With the incoming Merz administration’s focus on more military spending, tax cuts, welfare cuts and migration curbs, the SPD’s pain will be even more acute. Even though Scholz will be out of the picture, the dilemmas faced by his party will remain. And what exactly does a center-left party stand for when both the far right and the far left can appropriate its voters?

The Greens, meanwhile, will now have a holiday from the terrible compromises required of governance, and can lick their wounds. A party synonymous with tackling climate change, the Greens relegated their central theme to an afterthought during their election campaign. And while that may have made immediate sense at the time, with climate activism being denounced by mainstream politicians and media alike, the tactic failed to galvanize the party’s core and to attract new voters.

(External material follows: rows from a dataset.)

Calculated properties

SrVSbO$_6$ (#2), P$\bar{1}$ site ordering, fraction of unlike pairs = 67% / SCAN+rVV10 (remark: doubtful) / hole conductivity effective mass (directional harmonic mean) 2.288 mₑ
MgTiO$_3$ (magnesium metatitanate) (#63) / TPSS / hole conductivity effective mass (directional harmonic mean) 0.762 mₑ
C$_7$H$_7$NO$_2$S$_4$ (#14) / r2SCAN+D3(BJ) (remark: doubtful) / hole conductivity effective mass (directional harmonic mean) 4.587 mₑ
ZrGeO$_4$ (zirconium orthogermanate) (#141) / PBEsol / hole conductivity effective mass (directional harmonic mean) 2.196 mₑ / Hill-averaged shear modulus G$_H$ 84.38 GPa / VRH-averaged elastic modulus E 222.6 GPa / second-order elastic constant C$_{11}$ 354.6 GPa / second-order elastic constant C$_{12}$ 79.59 GPa
C10H24P2O4 (C2/m), at 2 GPa / mBEEF (remark: doubtful) / hole conductivity effective mass (directional harmonic mean) 2.466 mₑ
Ba$_2$MgAs$_2$ (#72) / r2SCAN / hole conductivity effective mass (directional harmonic mean) 0.405 mₑ
KLaZr$_2$O$_6$ (#38) / BLYP / hole conductivity effective mass (directional harmonic mean) 1.443 mₑ
scheelite-type CaMoO4 (I41/a) / HISS (remark: doubtful) / hole conductivity effective mass (directional harmonic mean) 1.983 mₑ
C$_{10}$H$_8$N$_2$ (#14) / BEEF-vdW (remark: doubtful) / hole conductivity effective mass (directional harmonic mean) 7.253 mₑ
Sn2AlTaO6 (R-3), on the lattice of Ge2AlTaO6 / rev-vdW-DF2 / hole conductivity effective mass (directional harmonic mean) 0.402 mₑ
In$_3$GaS$_4$ (#8), +2% biaxial (100) strain at constant perpendicular cell length / r2SCAN+D3(BJ) / hole conductivity effective mass (directional harmonic mean) 0.340 mₑ / ΔE vs. the undeformed cell 6.677 meV atom⁻¹ / mean biaxial stress (tension positive) 2.130 GPa
C14H24Sn2 (C2/m), on the lattice of C14H24Ge2 / r2SCAN+rVV10+SOC (remark: doubtful) / hole conductivity effective mass (directional harmonic mean) 2.389 mₑ
Mg$_2$Hg$_2$BeZn$_3$S$_8$ (#6) / LAK / hole conductivity effective mass (directional harmonic mean) 0.643 mₑ
BaIn$_2$O$_4$ (#11), +1.6% biaxial (100) strain at constant perpendicular cell length / PBEsol (remark: doubtful) / hole conductivity effective mass (directional harmonic mean) 1.748 mₑ
Pb$_3$MgS$_4$ (#123) / HLE16 / hole conductivity effective mass (directional harmonic mean) 0.239 mₑ
HfGe$_2$Si$_3$N$_8$ (#9) / HSE06 (remark: doubtful) / hole conductivity effective mass (directional harmonic mean) 1.847 mₑ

The SPD’s stunning all-time low result of 16.4 percent demonstrates the extent to which it’s being punished for the failures of the last administration. | Andreas Rentz/Getty Images

The Greens’ principled position in support of Ukraine and defense spending also divided its members, some of whom still cling to the “salon pacifism” of old. With outgoing Minister for Economic Affairs Robert Habeck calling time on his political career at the age of 55, left among the party’s so-called realos — its moderate wing — is outgoing Minister for Foreign Affairs Annalena Baerbock, who performed well under difficult circumstances. But we will now likely see the party’s fundis — its radical wing — use the “purity” of opposition to push a more uncompromising agenda.

Finally, we come to the Free Democrats (FDP), the third party of the soon-to-be-disbanded “traffic light” coalition. A party that now faces oblivion. For Germany, the FDP have always been a curiosity. Its starting point — pro-enterprise, low tax, low regulation — would be considered mainstream in many other countries, particularly Anglo-Saxon ones, but here in Germany, it’s long been regarded as a fringe position.

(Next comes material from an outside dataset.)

Simulation summary

Within transition-state theory on rev-vdW-DF2//r2SCAN+rVV10 (no better than guessing on published processes), the initial uptake of MoCl5 after the inhibitor bis(dimethylamino)dimethylsilane (100 Pa; a layer with a one-molecule gap in each cell wherever it stays) on uncovered TiN(100) compared with amorphous SiO2 having an OH density of 4.1 nm⁻² (at 10 Pa precursor) (remark: this method missed its lab check on sticking probabilities; first steps on ideal surfaces, not a film's selectivity; one patch of a glass that a learned potential made; the slab has a lower form; this approach missed its lab check on selectivity) is found to have a log10 of the uptake rate on TiN(100) over that on SiO2 (250 °C) of 6.9.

This isn’t the first time FDP failed to meet the 5 percent threshold required for representation in the Bundestag. But with Merz shunting the CDU away from its former centrism and toward more free-market principles, the FDP has nowhere to go. Out of parliament, the party will also have far less media exposure. But at least its leader, former Minister of Finance Christian Lindner — the guiltiest of the various guilty men (and yes, they were all men) who undermined the last government — will be gone.

 When the Federal Republic was formed in 1949, it was to contain three parties: the CDU, the FDP and the SPD – representing the center left, middle and center right. The political space wouldn’t accommodate, let alone tolerate, others. The Greens then joined several decades later and have long been considered part of the political establishment. But now, everything has changed, and new parties on the extremes menace the status quo.

So, Merz has four to five years not just to breathe new life into the CDU, but to ensure the country’s political constellation isn’t broken for good.